Sunday, November 23, 2014

Logical Fallacies: Advertisements' Biggest Customer
This would be an example of appeal to authority.
This fallacy is committed when someone of higher authority is referenced and most often quoted, in order for the reader/viewer to be persuaded in the direction of the company. More formally, if person A is not qualified to make reliable claims in subject S, then the argument will be fallacious.
In this specific advertisement, Lucky Strike is trying to lure in customers by saying that this product is recommended by Physicians. This specific logical fallacy very common among modern cigarette ads, and those of the past. In these cases the reasoning is flawed because you can’t just slap an authoritative career on the front of your ad, making a certain claim, without any justification for the claim.
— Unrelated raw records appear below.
Formula; Method; Remark; Electron barrier [eV]
amorphous Hf₀.₇Ga₀.₃O₁.₈₅ on a SiGe substrate; ML-r²SCAN with hybrid band edges; "a learned potential made the glass; this method failed a lab check"; 1.65
amorphous Pr₀.₉Sc₀.₁O₁.₅ on an In₂AsP substrate; ML-r²SCAN with hybrid band edges; "a learned potential made the glass; this method failed a lab check; 4f levels left out"; 2.73
amorphous B₀.₉Al₀.₁O₁.₅ on a Ga₂AsSb substrate; ML-r²SCAN with hybrid band edges; "a learned potential made the glass; this method failed a lab check"; 4.48
amorphous Ho0.6Sc0.4O1.5 on GaN; ML-r²SCAN with hybrid band edges; "a learned potential made the glass; this method failed a lab check; 4f levels left out"; 1.49
amorphous Ga0.5Ta0.5O1.45P0.36 on GaN; ML-r²SCAN with hybrid band edges; "a learned potential made the glass; this method failed a lab check"; 1.46
amorphous Ti1O1.71N0.19 on 4H-SiC; ML-r²SCAN with hybrid band edges; "a learned potential made the glass; this method failed a lab check"; -0.64
amorphous Hf₀.₇Sn₀.₃O₁.₇₁N₀.₁₉ on a Si substrate; ML-r²SCAN with hybrid band edges; "a learned potential made the glass; this method failed a lab check"; 0.57
amorphous In2O3 on 4H-SiC; ML-r²SCAN with hybrid band edges; "a learned potential made the glass; this method failed a lab check"; -1.85
amorphous Ti₀.₈Zr₀.₂O₂ on a 4H-SiC substrate; ML-r²SCAN with hybrid band edges; "a learned potential made the glass; this method failed a lab check"; -0.36
amorphous Zr₀.₇Mg₀.₃O₁.₇ on a 4H-SiC substrate; ML-r²SCAN with hybrid band edges; "a learned potential made the glass; this method failed a lab check"; 0.46
amorphous Co₀.₆Si₀.₄O₁.₄ on a GaN substrate; ML-r²SCAN with hybrid band edges; "a learned potential made the glass; this method failed a lab check"; 2.36
amorphous Tb₀.₇Zr₀.₃O₁.₆₅ on a 4H-SiC substrate; ML-r²SCAN with hybrid band edges; "a learned potential made the glass; this method failed a lab check; 4f levels left out"; 0.10
amorphous Sc₀.₇Ba₀.₃O₀.₉₈N₀.₂₅ on a GaN substrate; ML-r²SCAN with hybrid band edges; "a learned potential made the glass; this method failed a lab check"; 1.32
amorphous InPrO₃ on a monolayer WS₂ substrate; ML-r²SCAN with hybrid band edges; "a learned potential made the glass; this method failed a lab check; 4f levels left out"; 1.29
amorphous Al0.5Dy0.5O0.91N0.39 on GaN; ML-r²SCAN with hybrid band edges; "a learned potential made the glass; this method failed a lab check; 4f levels left out"; 1.37
amorphous BeO on an InGaAs₂ substrate; ML-r²SCAN with hybrid band edges; "a learned potential made the glass; this method failed a lab check"; 4.26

When a person falls prey to this fallacy, they are accepting a claim as true without there being adequate evidence to do so.
Since people have a tendency to believe authorities (and there are, in fact, good reasons to accept some claims made by authorities) this fallacy is a fairly common one.


This would be an example of a Non Sequitur.
Non Sequitur is the fallacy of offering reasons or conclusions that have no logical connection to the argument stated. In Latin this term translates to “doesn’t follow”. This refers to an argument in which the conclusion does not necessarily follow from the premises. In other words, a logical connection is implied where none exists. In this specific ad it trying to convince consumers to buy and eat more lard. Happiness is generally a desirable thing, so customers will see this, and think, ‘well, I want to be happy, so I’ll feed my family lard!’ Now this is dumb. Happiness has literally 0 connection to lard. 0.